** Problems and tasks **
A) From the passage on climate change, list everything the writer names after the words "I get to" and before "the hidden cost of my abundance".
B) In one to three sentences, explain why the writer of the passage on climate change has always thought it wrong to power economic growth with fossil fuels.

** Excerpted passage **
↓↓↓

My Climate Change

My views about climate change have morphed as a result of my past year’s experiences. I’ve always thought that it is wrong to power our economic growth with fossil fuels. It is unsustainable, since there is a limited supply. And it is disrespectful toward our Planet Earth — burning burning burning without due regard for the pollution and the waste of precious resources.

But when the focus turned to climate change, I was ambivalent. The climate is always changing — why make such a big deal about it? Even though human activity is causing rapid changes that would not happen otherwise, my thought was that probably it is no more disruptive than the natural changes over, say, ten thousand years. Humans need to adjust to the changing environment. Our wasteful polluting greedy behavior will simply force more adjustment in the near term.

Over the past year I have had my eyes opened, and my heart. I have met some of the families that will be directly affected by sea level rise. I have seen the low-lying islands and experienced the people’s unique dancing and singing and drumming. I’ve been invited into some of their homes, and met their children. I’ve been touched by what will be lost in the “adjustment.” It has become personal for me, and thinking of the loss now brings me tears.

In the past year I have also become sensitive to the idea of climate JUSTICE. I get to have my big house and powerful car, to drive or fly hither and yon, to eat foods from around the planet, to own all sorts of appliances and electronic devices…and the hidden cost of my abundance includes the destruction of some small island nations. Places like Tuvalu, a beautiful place, a beautiful culture, and friendly people who are the ones who will have to “adjust” despite having done nothing to contribute to the rising ocean or the more frequent and more powerful cyclones that are coming.

↑↑↑

** Source information **
↓↓↓

Estimates, from a fitted model

For each compound: ML-estimated melting temperature [K]; ML-estimated formation energy [eV/atom]; ML-estimated linear thermal expansion coefficient [10⁻⁶/K]; ML-estimated bulk modulus K [GPa]
RbZrNO = 1700 -2.10 11.2 88
LiBr0.1Cl0.9 = 840 -2.09 45.1 33.2
CoAu<sub>2</sub> = 1300 0.09 16.6 168
K4HF5 = 850 -2.76 32.1 29.9
EuHO<sub>2</sub> = 1500 -2.60 10.9 97
SiCuC<sub>2</sub>O<sub>7</sub> = 980 -1.77 8.3 40.8
Al2Ru3SSe = 1600 -0.66 9.2 136
arsenic nitride = 880 0.16 16.7 49.9
K<sub>3</sub>YbF<sub>6</sub> = 1300 -3.55 20.6 38.0
PbO<sub>5</sub> = 600 -0.33 18.9 34.6
DyRuBr<sub>6</sub> = 750 -1.24 24.6 13.1
La4SnTe4 = 1900 -1.58 11.2 47.7
BaCu<sub>2</sub> = 960 -0.06 18.7 36.9
CaFe<sub>2</sub>ClF<sub>7</sub> = 990 -2.80 13.6 36.0
LaB<sub>3</sub>Br<sub>9</sub>Cl<sub>3</sub> = 420 -1.21 27.9 12.0
Ga<sub>3</sub>O<sub>2</sub> = 1100 -1.42 12.4 82
EuGeGa<sub>2</sub>Se<sub>6</sub> = 1200 -0.99 10.6 38.9
Mn<sub>2</sub>SiN<sub>4</sub> = 1600 -0.58 8.4 152
monoclinic gadolinium oxyorthosilicate (C2/c) = 2200 -3.66 7.6 112
Co<sub>2</sub>GeZr = 1800 -0.60 10.7 173
FeAs<sub>3</sub> = 1200 -0.21 10.5 116
BrO = 270 -0.07 47.1 8.9
gadolinium sesquicarbide = 2100 -0.38 10.6 122
rubidium hafnium chloride = 1100 -2.30 34.5 14.6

↑↑↑

** Solutions to each task **
A)
- Have a big house and powerful car
- Drive or fly hither and yon
- Eat foods from around the planet
- Own all sorts of appliances and electronic devices

B) The writer considers it unsustainable because the supply of fossil fuels is limited. It is also seen as disrespectful toward the planet, since the burning goes on without due regard for the pollution and the waste of precious resources.